I'm trying to prove that given two surfaces $S_1$ and $S_2$ and an isometric map $f:S_1\to S_2$, the maps $df_p:T_pS_1\to T_pS_2$ preserve inner products for any $p\in S_1$, i.e., $$\langle df_p(x),df_p(y)\rangle_{T_pS_2}=\langle x,y\rangle_{T_pS_1}$$ for any two $x,y\in T_pS_1$. I don't know very well where to start from, and there is not too much information of this results in many of the classical books (they seem to assume this result as trivial, but it is not trivial at all for me).

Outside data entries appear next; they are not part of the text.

crystal  space group  system  measured  method  remark  result
SnNbSr2O6  P4/mmm  -  -  r2SCAN  -  energy of formation -2.8 eV/atom
NbTa3N4  Cm  -  -  r2SCAN  -  volume 11 Å³/atom
Bi3SbSe2Te4  -  sheet, +0.75% biaxial strain in its plane  -  PBE0@PBE  doubtful  ionization energy 6.3 eV
Al2NiCo  P2/m  -1.5% biaxial strain in the (010) plane  -  PBEsol  -  calculated band gap 0.0 eV
GaB2N3  Imm2  -1.6% biaxial strain in the (001) plane  -  PBEsol  -  energy relative to the unstrained cell 7.329 meV/atom; mean in-plane stress, positive in tension -9.854 GPa
Rb2CuCl4  Cmce  +2% biaxial strain in the (001) plane  -  vdW-DF-cx  -  net moment 0.1 μB/atom
PtNiS2  P-3m1  -  -  PBEsol  -  lattice constant a 3.556 Å; lattice constant c 5.280 Å; density 9.129 g/cm³; mean distance to the nearest neighbour 2.417 Å
TiCuRbN2  P-4m2  -  -  PET-OMat-S+D3(BJ) (machine-learned potential)  without LO-TO splitting  top optical phonon 537 cm-1
wurtzite AlAs  P6_3mc  -  AlAs (zinc blende, F-43m): highest zone-centre phonon = 363 cm⁻¹ (Raman)  PBE  without LO-TO splitting  top optical phonon 349 cm-1
ZrWS4  -  2D slab, +0.5% uniaxial strain in its plane, at right angles to a shortest lattice vector  -  PBEsol  -  work function 6.1 eV
NaS2  P-3m1  -  Na2S4 (tetragonal): formation enthalpy = -411 kJ/mol (298 K)  vdW-DF-C09  doubtful: it includes the strain energy of another functional's geometry  energy of formation -0.1 eV/atom
GaBNSb  R3m  -  -  LDA  doubtful: it includes the strain energy of another functional's geometry  energy of formation -0.1 eV/atom
B2 CoHf  Pm-3m  -  -  PBE  not the ground state; doubtful  net moment 0.3 μB/atom
Al2Sc3N5  R-3m  +2.4% biaxial strain in the (0001) plane  -  PET-OMAD-S+D3(BJ) (machine-learned potential)  -  volume 10 Å³/atom
V2TaNbO8  C2/m  -  -  PBE  -  volume 11 Å³/atom
Na3As-type Na3P  -  -  bulk modulus = 26.5 GPa (hexagonal Na3As-type, powder, 300 K, XRD pressure-volume data)  PET-OMat-S (machine-learned potential)  -  bulk modulus 24 GPa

By the way, the definition I have of isometric maps is:
A diffeomorphism $f:S_1\to S_2$ is said to be isometric if the length of any curve $\gamma$ in $S_1$ is the same length of the curve $f\circ\gamma$
Pick any $v\in T_pS_1$, let $\gamma : (-\epsilon, \epsilon) \to S_1$ be a smooth curve so that $\gamma'(0) = v$. Then $\gamma_t$ be the restriction of $\gamma$ to $[0,t]$. Then the length of $\gamma_t$ is given by
$$L(\gamma_t) = \int_0^t |\gamma'(s)|ds.$$
On the other hand, using the definition of an isometry,
$$\int_0^t |\gamma'(s)|ds = L(\gamma_t) = L(f\circ \gamma_t) = \int_0^t |df_{\gamma(s)} \gamma'(s)| ds.$$
As the equality is true for all $t$ and $|\gamma'(s)|, |df_{\gamma(s)} \gamma'(s)|$ are both continuous function, we have $$|v| = |\gamma'(0)| = |df_{\gamma(0)} \gamma'(0)| = |df_p (v)|\Rightarrow \langle v, v\rangle = \langle df_p (v), df_p (v)\rangle.$$ Now the general formula follows as the inner product is symmetric.